═══ Excerpt to read ═══
I’ve spent 30 years working on compilers. They have bugs. Lots of them. With tha...

jcranmer · 2025-02-24T02:49:01 1740365341

Compilers are multimillion line programs, and they have an error rate which is commensurate with multimillion line programs.

That said, I think like half the bugs I see get filed against the compiler aren't actually compiler bugs but errors in user code--and this is already using the filter of "took the trouble to file a compiler bug." So it's a pretty good rule of thumb that it's not a compiler bug, unless you understand the compiler rules well enough to articulate why it can't be user error.

LiamPowell · 2025-02-24T02:56:41 1740365801

It's not quite half the bugs on GCCs bug tracker, but it's very high: https://gcc.gnu.org/bugzilla/report.cgi?x_axis_field=&y_axis...

It's around 10% invalid bugs and another 10% duplicates. A lot of them that I've seen, including one of mine, are a result of misinterpreting details of language standards.

marckerbiquet · 2025-02-24T10:16:27 1740392187

Compilers have a huge advantage over other programs: they are fully deterministic since they depend only on input files, command line arguments and few environment variables. It makes bugs easier to reproduce and fix compared to interactive applications, programs with networking, multi-threading...

perching_aix · 2025-02-24T11:17:44 1740395864

Pretty sure most modern compilers are multithreaded, and do exhibit a slew of practical nondeterminisms, which is how/why projects like Reproducible Builds were formed.

jcranmer · 2025-02-24T12:46:45 1740401205

In general, most compilers are generally single-threaded for most of the compilation process--at the very least, compiling a single file (translation unit) is almost always done using just one thread.

However, nondeterminism does creep in in various places in the compiler. Sorting an array by pointer value is an easy way to get nondeterminism. But the most common nondeterminism in a build system comes not from the compiler but the filesystem--"for file in directory" usually sorts the file by inode, which is effectively nondeterministic across different computers.

perching_aix · 2025-02-24T12:47:50 1740401270

Yes, that's why I was so careful with the wording. Timestamps are another example.

AlotOfReading · 2025-02-24T02:22:51 1740363771

It's amazing how many compiler issues never translate into meaningful deviations at the level of application behaviour. Code tends to be highly resilient to small execution errors, seemingly by accident. I wonder what a language/runtime would look like if it were optimized to maximize that resilience, i.e. every line could miscompile in arbitrary ways. Is there a smarter solution than computational redundancy without an isolated verifier system?

mturmon · 2025-02-24T18:12:42 1740420762

Interesting comment.

I do a lot of numerical programming. When developing programs based on optimization, in particular, a similar robustness-to-error property happens. Your implementation can have bugs, but it's generally hill-climbing, and so often the results generally look OK.

If you really want to verify correct operation, you have to construct hard cases, or compare with another implementation, or look at intermediate state variables, or examine the cost function at very high numerical precision, to detect trouble. Run-of-the-mill inputs will not tickle the bug hard enough to notice.
═══
## Assignment A:
In the forum thread on compiler bugs, marckerbiquet says compilers have a huge advantage over other programs. Explain in one to three sentences what that advantage is, why compilers have it, and what it makes easier.
## Assignment B:
According to jcranmer in the forum thread on compiler bugs, how does "for file in directory" usually sort the file?
═══ Dataset excerpts ═══
Calculated properties

[DFT (r2SCAN)] rock salt rubidium bromide (space group Fm-3m, no. 225), at a pressure of 1 GPa: length of lattice vector a = 6.788 Å, mass density = 3.512 g/cm^3, average nearest-neighbour interatomic distance = 3.394 Å, min. Br–1NN distance = 3.394 Å, maximum first-shell bond length around bromine = 3.394 Å, ΔV/V0 = -5.884 %; vs experiment: RbBr (Fm-3m) at ambient pressure: density 3.41 g/cm³; RbBr (NaCl structure, Fm-3m) at ambient pressure: a = 6.868 Å (x-ray diffraction)
[DFT-PBE] ZnHg2Cd2Te5 (space group R3m, no. 160), (0001)-plane biaxial strain: +0.75%: length of lattice vector a = 4.665 Å, lattice parameter c = 56.45 Å, mass density = 6.224 g/cm^3, average nearest-neighbour interatomic distance = 2.821 Å, min. Cd–1NN distance = 2.862 Å, maximum first-shell bond length around cadmium = 2.869 Å
[DFT (LDA)] PdCo3Fe4 (space group Im-3m, no. 229): length of lattice vector a = 5.648 Å, mass density = 9.337 g/cm^3, average nearest-neighbour interatomic distance = 2.446 Å, min. Pd–1NN distance = 2.446 Å, maximum first-shell bond length around palladium = 2.446 Å
[DFT-PBEsol] cubic GeTe (space group Fm-3m): length of lattice vector a = 5.892 Å, mass density = 6.501 g/cm^3, average nearest-neighbour interatomic distance = 2.946 Å; vs experiment: a = 6.012 Å (diffraction), density 6.16 g/cm³ (cubic, 298 K)
[DFT-PBE] CrVSe2 (space group C2/m, no. 12), uniaxial [010] strain of +2.4%: length of lattice vector a = 6.206 Å, b-axis length = 3.959 Å, lattice parameter c = 5.952 Å, mass density = 5.928 g/cm^3, average nearest-neighbour interatomic distance = 2.570 Å, min. Cr–1NN distance = 2.556 Å
[DFT-PBE] W4MoN5 (space group Cm), +1% uniaxial strain along [100]: length of lattice vector a = 12.73 Å, b-axis length = 2.865 Å, lattice parameter c = 5.735 Å, mass density = 14.41 g/cm^3, average nearest-neighbour interatomic distance = 2.177 Å, min. W–1NN distance = 2.147 Å
[DFT-PBEsol] TaNb2C3 (space group P-6m2): length of lattice vector a = 3.685 Å, lattice parameter c = 13.17 Å, mass density = 8.633 g/cm^3, average nearest-neighbour interatomic distance = 2.128 Å, min. Nb–1NN distance = 2.128 Å, maximum first-shell bond length around niobium = 2.203 Å
[DFT (LDA)] In2PAs (space group P-4m2, no. 115): length of lattice vector a = 4.190 Å, lattice parameter c = 11.82 Å, mass density = 5.369 g/cm^3, average nearest-neighbour interatomic distance = 2.557 Å, min. As–1NN distance = 2.593 Å, maximum first-shell bond length around arsenic = 2.593 Å
[DFT-PBE] NiPdPt2Co2 (space group C2/m, no. 12), (001)-plane biaxial strain: -0.5%: length of lattice vector a = 8.242 Å, b-axis length = 3.795 Å, lattice parameter c = 5.319 Å, mass density = 14.00 g/cm^3, average nearest-neighbour interatomic distance = 2.625 Å, min. Pt–1NN distance = 2.630 Å
[DFT-PBE] B3Al2Sb5 (space group I-4m2, no. 119): length of lattice vector a = 3.966 Å, lattice parameter c = 29.01 Å, mass density = 5.060 g/cm^3, average nearest-neighbour interatomic distance = 2.409 Å, min. Al–1NN distance = 2.623 Å, maximum first-shell bond length around aluminum = 2.624 Å
[DFT-PBEsol] Ru2P (space group Pnma), +0.5% biaxial strain in the (001) plane: length of lattice vector a = 5.855 Å, b-axis length = 3.856 Å, lattice parameter c = 6.889 Å, mass density = 9.957 g/cm^3, average nearest-neighbour interatomic distance = 2.268 Å, min. Ru–1NN distance = 2.256 Å; vs experiment: Ru2P (Pnma): a = 5.902, b = 3.859, c = 6.896 Å (diffraction, on the paper's own axes); unstrained Ru2P (Pnma): density 9.855 g/cm³ (x-ray)
[PBE+U] AuGdAsSb (space group P4/nmm, no. 129): length of lattice vector a = 4.235 Å, lattice parameter c = 10.26 Å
═══
## Answer section A:
The advantage is that compilers are fully deterministic, because they depend only on input files, command line arguments and few environment variables. This makes bugs easier to reproduce and fix compared to interactive applications or programs with networking or multi-threading.

## Answer section B:
By inode.